Both Spavor and Kovrig were detained for threats to Chinese national security.
WATCH: Growing concerns about fate of Canadians living in China
The two Canadians were detained in apparent retaliation after Canadian officials arrested Chinese businesswoman Meng Wanzhou on Dec. 1. Meng could be extradited to the U.S. to face charges she and her company Huawei violated sanctions on Iran. China has publicly called for Canada to release Meng, but Canadian officials have said the arrest of Meng is not a political action.
Foreign affairs minister Chrystia Freeland and Defence Minister Harjit Sajjan met with their American counterparts, U.S. Secretary of State Mike Pompeo and Defense Secretary James Mattis to discuss the situation Friday afternoon.

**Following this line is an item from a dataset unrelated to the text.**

{"formula": "B27 TiSi", "xc": "MACE-MPA-0 (machine-learned potential)", "average volume per atom [A^3/atom]": 14.7}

Freeland stated staunchly that Meng’s case and the detainment of the two Canadians are separate issues.
“When it comes to the rule of law and due process in Canada including extradition matters, Canada understands that (it) ought not ever to be politicized or used as tools to resolve other issues,” Freeland said.
She also stressed that Kovrig and Spavor “are human beings” and the government was working hard to free them.
Pompeo said the U.S. government would advocate for the Canadians who “ought to be returned,” calling their detainment “unacceptable.”
He also said they are continuing to “engage through the legal process to get the just outcome” when it comes to Meng’s case. He also said the U.S. is involved in many discussions with the Chinese, including discussions on trade, and that they will follow the rule of law on all discussions.
Roland Paris, a former foreign policy adviser to Prime Minister Trudeau, said Freeland and Canadian Defense Minister Harjit Sajjan “should be blunt” with Pompeo and Mattis in Friday’s meeting. “The US should have Canada’s back. We are responding to *your* extradition request,” Paris said in a tweet.
Canadians detained in China ‘unlawful’ and ‘unacceptable’: Pompeo
Earlier in the day, Canadian Minister of Tourism Melanie Joly postponed her upcoming trip to China.